Should we add a warning when path delimiters are part of savename or should we escape them?
How does this work on the actual name of the file? Isn't it impossible to save a file that contains / or \
in their name? At least in windows? I'd say go for the warning.
How does this work on the actual name of the file? Isn't it impossible to save a file that contains
/ or \
in their name? At least in windows? I'd say go for the warning.
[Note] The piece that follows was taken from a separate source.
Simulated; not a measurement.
{"material": "amorphous Al₃₆Na₃₁Si₁₇Zr₁₆ oxide", "nominal_atomic_percent": {"Al": 15.29, "Na": 13.16, "O": 57.54, "Si": 7.22, "Zr": 6.79}, "how_its_cells_were_made": "The learned potential PET-MAD-S 1.6 cooled 6 melts of about 98 atoms (starting temperature 3300 to 3700 K) at 73 to 82 K/ps, with its pressure corrected to DFT's, to 45% of their starting temperature, and then to 300 K in a few ps. VASP, in r²SCAN+rVV10 without spin, then relaxed each glass's atoms and volume at 0 K. Springs kept the hot anions from pairing. So fast a quench leaves more disorder than a real glass has, and the composition may really crystallise or unmix.", "cell": "Number 4 of 6. One cell's values scatter about the glass's.", "atoms_in_the_cell": {"Al": 15, "Na": 13, "O": 57, "Si": 7, "Zr": 7}, "structure": {"method": "A learned potential's quench, last relaxed in r²SCAN+rVV10 by our DFT code.", "cubic_cell_side_angstrom": 10.979, "positions_angstrom": {"Al": [[2.67, 1.13, 5.13], [9.68, 6.01, 2.3], [3.09, 3.78, 3.72], [5.83, 6.9, 8.72], [8.33, 4.45, 4.63], [8.89, 2.73, 2.79], [5.38, 2.59, 8.96], [0.99, 2.54, 1.54], [5.47, 0.44, 6.74], [2.33, 6.94, 7.58], [6.66, 9.65, 8.87], [9.81, 0.32, 2.15], [9.32, 10.47, 9.88], [0.03, 7.72, 9.29], [10.92, 10.42, 4.57]], "Na": [[4.18, 7.97, 0.28], [10.06, 7.2, 5.77], [0.15, 4.64, 8.92], [7.74, 8.11, 0.49], [1.1, 8.28, 1.83], [8.13, 2.1, 6.56], [9.96, 2.47, 10.1], [2.55, 2.52, 8.08], [1.14, 4.41, 5.93], [6.22, 7.37, 5.16], [4.53, 3.5, 0.93], [5.12, 3.7, 5.93], [6.16, 10.9, 3.27]], "O": [[3.76, 0.38, 6.3], [3.11, 8.37, 6.45], [3.58, 9.72, 9.88], [2.03, 1.11, 1.15], [0.4, 6.12, 2.1], [0.71, 10.55, 2.81], [1.71, 0.28, 8.19], [8.88, 4.94, 6.2], [2.71, 5.42, 4.14], [6.16, 8.25, 9.75], [10.05, 8.94, 10.05], [5.99, 1.96, 7.43], [0.62, 8.97, 5.23], [1.55, 8.27, 8.45], [0.32, 2.8, 7.44], [9.56, 10.86, 5.9], [4.9, 6.58, 3.36], [6.5, 2.73, 10.31], [3.12, 0.57, 3.54], [9.95, 6.84, 8.15], [8.16, 8.74, 5.18], [8.11, 1.0, 2.42], [5.26, 10.18, 7.95], [4.81, 3.86, 3.38], [2.2, 5.18, 8.05], [8.39, 3.01, 1.04], [2.97, 6.6, 1.64], [0.78, 6.49, 10.3], [4.05, 6.65, 8.56], [3.01, 9.82, 1.53], [7.21, 8.93, 2.61], [6.22, 5.02, 1.55], [9.29, 7.35, 3.39], [9.68, 0.71, 8.7], [6.83, 5.29, 4.28], [10.55, 1.95, 2.49], [7.96, 9.62, 7.68], [9.56, 0.35, 0.43], [9.34, 4.52, 3.17], [6.66, 5.6, 9.51], [1.37, 6.69, 6.07], [4.03, 1.67, 9.65], [2.62, 7.97, 3.87], [4.54, 4.0, 8.27], [8.89, 4.31, 9.31], [2.86, 2.86, 5.19], [6.74, 6.8, 7.25], [3.33, 4.84, 10.5], [7.49, 10.64, 10.09], [0.98, 0.67, 5.35], [6.82, 10.96, 5.68], [8.17, 2.74, 4.43], [9.53, 10.0, 3.4], [2.21, 3.56, 2.24], [0.6, 3.55, 0.17], [8.76, 6.09, 0.81], [5.47, 0.65, 1.04]], "Si": [[8.47, 8.72, 3.53], [3.26, 6.61, 3.22], [2.22, 10.93, 2.37], [5.76, 5.17, 3.08], [3.55, 5.09, 8.95], [1.9, 8.03, 5.33], [8.12, 10.07, 6.15]], "Zr": [[7.35, 1.21, 0.53], [7.67, 4.65, 0.02], [8.36, 5.71, 7.96], [1.53, 5.33, 0.7], [3.76, 0.29, 0.06], [3.07, 9.88, 7.98], [0.06, 0.94, 7.28]]}}, "density": {"method": "The volume that VASP's r²SCAN+rVV10 gave after the learned potential's quench.", "known_error": "It was 4% from the measured density (root mean square) in 45 oxide glasses and dense films.", "g_per_cm3": 3.07}, "thermal_conductivity": {"method": "Calculated by the harmonic theory of Allen and Feldman, in r²SCAN+rVV10 without spin, by our plane-wave PAW DFT code. That relaxed the cell's atoms again at its volume, to 0.003 eV/Å, and found its force constants by perturbation theory, at 500 eV and Γ. They were interpolated to 4×4×4 wavevectors, with the long-ranged forces of the Born charges. A mode's diffusivity sums its couplings to the others by the heat flux, and we gave that sum's delta function a Gaussian's standard deviation of 1.2 meV, which is four spacings of the lower half of the modes. The modes have Bose–Einstein statistics, and the structure is frozen at every temperature. Anharmonicity, the long free paths of sound waves, any electrons' heat and a film's interfaces are left out.", "known_error": "It usually reads low, and it failed its check on films. For about 55 bulk oxide glasses at room temperature, it gave a median 0.8 of the measured value, and 0.65 to 1.1 for eight in ten. About a quarter of those were measured as diffusivities, which we multiplied by our own heat capacities. For 19 oxide and nitride films the median was 0.8 too, but that range was 0.5 to 1.6, and it predicted the changes between one laboratory's films no better than assuming none. In–Zn and In–Ga–Zn oxides read 0.45 to 0.75, and no oxide of Hf or Zr could be checked. Other temperatures are nearly unchecked, and the cold values can be much lower still, as Si₃N₄'s was at 100 K.", "at_300_k_w_per_m_k": 0.887, "along_x_y_and_z_at_300_k_w_per_m_k": [0.885, 0.889, 0.886], "by_temperature_w_per_m_k": {"100 K": 0.464, "150 K": 0.635, "200 K": 0.75, "250 K": 0.83, "300 K": 0.887, "400 K": 0.96, "500 K": 1.0, "600 K": 1.03}}, "dielectric_response": {"method": "Perturbation theory in r²SCAN+rVV10 by our DFT code, on a shifted 2×2×2 mesh, with the ions' part from the harmonic modes at Γ. One soft mode can dominate that part in a cell.", "known_error": "These weren't themselves checked against measurements. In 356 oxide cells both constants were a median 2% above those of a method in VASP, whose static constant erred by about 25% against measured oxides. That one was 1.6 to 1.8 times too high for five of nine films with much La or Zr, and only 0.4 to 0.6 of the four highest measured constants, those of Nb₂O₅, SrTa₂O₆, LaLuO₃ and a bismuth borate.", "electronic_dielectric_constant": 2.72, "static_dielectric_constant": 8.47, "mean_born_charges_e": {"Al": 2.65, "Na": 1.1, "O": -1.84, "Si": 3.04, "Zr": 4.22}}, "run_times": ["r²SCAN+rVV10 relaxation, perturbation theory with a field and Allen–Feldman sums in our DFT code (99 atoms): 439 s on 16 vCPUs (AMD EPYC)."]}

Well somehow I ended up with this: And btw. this is also why I wanted to use some kind of hash instead.
.
├── Ithreshup100k=5_b=0.16_liftlockdowndelay=14_localdir=
│ └── data
│ └── username
│ └── epiproject
│ └── dataset_20200525
│ ├── _model=SIRsubdivision.MeanFieldLockdownAll.Population_subdivsize=100000_timesel=complete_xcol=xi_xvals=(1=0,10=1,2=0,3=0,4=0.001,5=0.003,6=0.01,7=0.032,8=0.1,9=0.316)_ycol=lockdowndays_weightedmean.bson
│ └── _model=SIRsubdivision.MeanFieldLockdownAll.Population_subdivsize=100000_timesel=complete_xcol=xi_ycol=lockdowndays_weightedmean.bson
├── Ithreshup100k=5_b=0.2_liftlockdowndelay=14_localdir=
│ └── data
│ └── username
│ └── epiproject
│ └── dataset_20200525
│ ├── _model=SIRsubdivision.MeanFieldLockdownAll.Population_subdivsize=100000_timesel=complete_xcol=xi_xvals=(1=0,10=1,2=0,3=0,4=0.001,5=0.003,6=0.01,7=0.032,8=0.1,9=0.316)_ycol=lockdowndays_weightedmean.bson
│ └── _model=SIRsubdivision.MeanFieldLockdownAll.Population_subdivsize=100000_timesel=complete_xcol=xi_ycol=lockdowndays_weightedmean.bson
└── Ithreshup=5_b=0.24_liftlockdowndelay=14_localdir=
└── data
└── username
└── epiproject
└── dataset_20200525
├── _model=SIRsubdivision.MeanFieldLockdownAll.Population_timesel=complete_xcol=xi_xvals=(1=0,10=1,2=0,3=0,4=0.001,5=0.003,6=0.01,7=0.032,8=0.1,9=0.316)_ycol=lockdowndays_weightedmean.bson
└── _model=SIRsubdivision.MeanFieldLockdownAll.Population_timesel=complete_xcol=xi_ycol=lockdowndays_weightedmean.bson
but do you still get same thing if you escape slashes?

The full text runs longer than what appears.